The New(?) Ironic Imagination

A discord interlocutor asked for some help the other day understanding Michael Saler's concept of "ironic imagination," a kind of process that occurred in the late 19th and early 20th centuries where the forms of modern, scientific literature were used to lend credence to fantastical and supernatural ideas: think books like Doyle's "The Lost World" and Lovecraft's "At the Mountains of Madness", which ape the travelogues of researcher-explorers like Charles Darwin, or the linguistic/historic worldbuilding of Tolkien.

It dawned on me that recently I've seen something similar in the books I've been reading by authors like Lu Qiucha and Kusano Gengen, speculative fiction authors who occasionally include "reference" sections at the end of their stories with lists of books or scientific articles that, one would assume, were influential on the stories themselves.

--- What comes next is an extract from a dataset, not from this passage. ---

Simulation summary

PBEsol gives Ru2TiTa [P4/mmm, #123] (+1.5% biaxial strain parallel to (100)) a c-axis lattice parameter of 6.348 Å, a crystal density of 11.92 g/cm^3, a mean nearest-neighbour distance of 2.675 Å, a smallest first-neighbour distance of titanium of 2.657 Å, a longest Ti–neighbour distance in the first coordination sphere of 2.657 Å and a strain component in the direction normal to (100) of -1.357 %.
HSE06@PBE predicts that Sb2Se3 [Pnma, #62] has a calculated min. direct gap of 1.245 eV. Measurements on it find a smallest direct gap of 1.17 eV (orthorhombic, 298 K).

Before, I just found these lists a bit quirky, but after discovering Saler's theory, it's hard not to read them in the same "ironic" vein. I'm not sure contemporary readers need ironic imagination to pierce the hardened shell of modernist thinking that prevents them from contacting the fantastic (I doubt it was actually necessary a century ago either); in fact, I don't know what the concrete "effect" of thinking about these works in this way even is. But it's a little wild how a theory that I learned about yesterday, through skimming an essay to summarise it for someone else, is now inevitably going to shape the way I read.